→ PASSAGE FOR REVIEW

This is a major cause for alarm for many politicians, public representatives, human rights activists -- lessons are not derived from 1937 and other horrible pages of history.

This was discussed in a conversation with Radio Liberty correspondent Andrei Sharyi by Yabloko party leader Grigory Yavlinsky:

"Many representatives of today's Russian leadership, to whatever extent, declare themselves to be the successors of that time and that style of governing. Besides, one can say about the leadership in all levels of government that in Russia there is a pseudo-democracy: manipulated justice, manipulated mass media, manipulated interpretation of laws. The reproduction of various mechanisms, for example, the execution of some economic reorganizations or reforms in this manner, so that everyone who participated in them is subsequently always under the threat of arrest, deportation, imprisonment, and punishment. This relates to practically all of our business.

"Polls show that up to 20 percent of the population is ready to vote for Stalin for the country's president, and they excuse what happened back then. There obviously needs to be a huge, thorough investigative study, but besides that, there needs to be a clear unequivocal official identification of everything that happened then as state crimes, and on the basis of that, we need to determine how to write textbooks, how to explain history to schoolchildren and in the universities. Otherwise, sooner or later, this will lead to repetition of those events in some form or other."

→ HOW TO COMPLETE THIS TASK
According to the passage on Russia's leadership and the memory of 1937, up to what percentage of the population do polls show is ready to vote for Stalin for the country's president?

→ INFORMATION GIVEN

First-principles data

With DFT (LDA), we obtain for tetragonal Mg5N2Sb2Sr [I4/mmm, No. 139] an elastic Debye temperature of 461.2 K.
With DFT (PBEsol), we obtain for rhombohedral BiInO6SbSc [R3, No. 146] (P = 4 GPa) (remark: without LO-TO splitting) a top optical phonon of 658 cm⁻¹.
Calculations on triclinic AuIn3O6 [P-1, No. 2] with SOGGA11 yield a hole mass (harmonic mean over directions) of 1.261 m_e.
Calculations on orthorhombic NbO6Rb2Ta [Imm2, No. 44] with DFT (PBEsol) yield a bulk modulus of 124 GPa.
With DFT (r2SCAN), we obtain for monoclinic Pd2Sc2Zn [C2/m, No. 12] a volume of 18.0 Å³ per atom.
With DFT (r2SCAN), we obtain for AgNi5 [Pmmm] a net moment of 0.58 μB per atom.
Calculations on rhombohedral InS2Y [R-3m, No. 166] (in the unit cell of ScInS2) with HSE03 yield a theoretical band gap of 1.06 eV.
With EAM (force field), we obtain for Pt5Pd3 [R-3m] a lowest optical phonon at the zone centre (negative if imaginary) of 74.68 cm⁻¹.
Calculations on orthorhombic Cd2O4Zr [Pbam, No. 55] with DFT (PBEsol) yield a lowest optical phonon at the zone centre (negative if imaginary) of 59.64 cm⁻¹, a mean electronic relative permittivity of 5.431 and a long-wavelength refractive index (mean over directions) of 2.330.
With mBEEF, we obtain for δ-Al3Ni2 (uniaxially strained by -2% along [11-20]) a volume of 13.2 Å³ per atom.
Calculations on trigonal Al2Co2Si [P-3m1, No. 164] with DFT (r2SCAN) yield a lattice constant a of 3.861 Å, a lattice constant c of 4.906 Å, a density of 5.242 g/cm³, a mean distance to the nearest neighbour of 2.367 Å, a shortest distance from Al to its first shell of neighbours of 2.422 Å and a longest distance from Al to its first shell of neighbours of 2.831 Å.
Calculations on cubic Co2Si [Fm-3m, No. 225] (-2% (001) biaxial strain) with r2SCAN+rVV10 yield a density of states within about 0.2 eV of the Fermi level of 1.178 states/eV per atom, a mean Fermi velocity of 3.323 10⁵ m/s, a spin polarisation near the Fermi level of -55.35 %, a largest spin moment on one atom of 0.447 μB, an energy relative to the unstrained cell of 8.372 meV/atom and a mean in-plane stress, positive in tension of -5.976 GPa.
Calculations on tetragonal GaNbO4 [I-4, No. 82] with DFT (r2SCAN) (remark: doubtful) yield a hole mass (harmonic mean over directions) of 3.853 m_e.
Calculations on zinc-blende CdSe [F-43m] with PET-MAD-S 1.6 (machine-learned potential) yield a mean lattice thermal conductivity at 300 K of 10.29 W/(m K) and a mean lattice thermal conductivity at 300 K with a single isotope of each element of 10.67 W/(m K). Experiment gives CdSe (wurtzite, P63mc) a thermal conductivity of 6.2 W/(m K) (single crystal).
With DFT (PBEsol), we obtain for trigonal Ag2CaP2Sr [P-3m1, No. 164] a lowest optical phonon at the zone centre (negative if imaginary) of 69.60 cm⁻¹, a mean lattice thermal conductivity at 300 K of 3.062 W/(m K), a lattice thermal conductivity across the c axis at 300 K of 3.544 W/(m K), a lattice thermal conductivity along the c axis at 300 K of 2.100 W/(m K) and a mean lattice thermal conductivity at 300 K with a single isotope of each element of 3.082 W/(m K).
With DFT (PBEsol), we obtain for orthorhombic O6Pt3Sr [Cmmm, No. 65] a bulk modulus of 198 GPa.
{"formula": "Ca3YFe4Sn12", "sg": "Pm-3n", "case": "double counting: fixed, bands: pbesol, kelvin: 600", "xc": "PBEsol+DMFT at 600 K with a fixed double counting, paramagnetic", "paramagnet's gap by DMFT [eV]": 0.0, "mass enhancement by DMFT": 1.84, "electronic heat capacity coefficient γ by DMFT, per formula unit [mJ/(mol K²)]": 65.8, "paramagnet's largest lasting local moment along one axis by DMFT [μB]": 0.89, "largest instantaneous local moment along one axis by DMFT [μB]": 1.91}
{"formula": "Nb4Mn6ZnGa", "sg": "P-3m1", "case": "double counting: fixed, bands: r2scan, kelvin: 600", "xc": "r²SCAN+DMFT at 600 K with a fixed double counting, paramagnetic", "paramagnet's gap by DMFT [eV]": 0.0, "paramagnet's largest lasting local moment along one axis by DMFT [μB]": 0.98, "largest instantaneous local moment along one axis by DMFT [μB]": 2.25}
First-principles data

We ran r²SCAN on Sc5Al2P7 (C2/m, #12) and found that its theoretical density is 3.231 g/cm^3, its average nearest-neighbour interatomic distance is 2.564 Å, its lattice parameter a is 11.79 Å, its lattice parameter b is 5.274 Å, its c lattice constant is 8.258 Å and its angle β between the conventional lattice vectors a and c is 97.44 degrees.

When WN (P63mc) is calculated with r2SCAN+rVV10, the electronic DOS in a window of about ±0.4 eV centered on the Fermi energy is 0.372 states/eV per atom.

→ TASK RESULT
Up to 20 percent.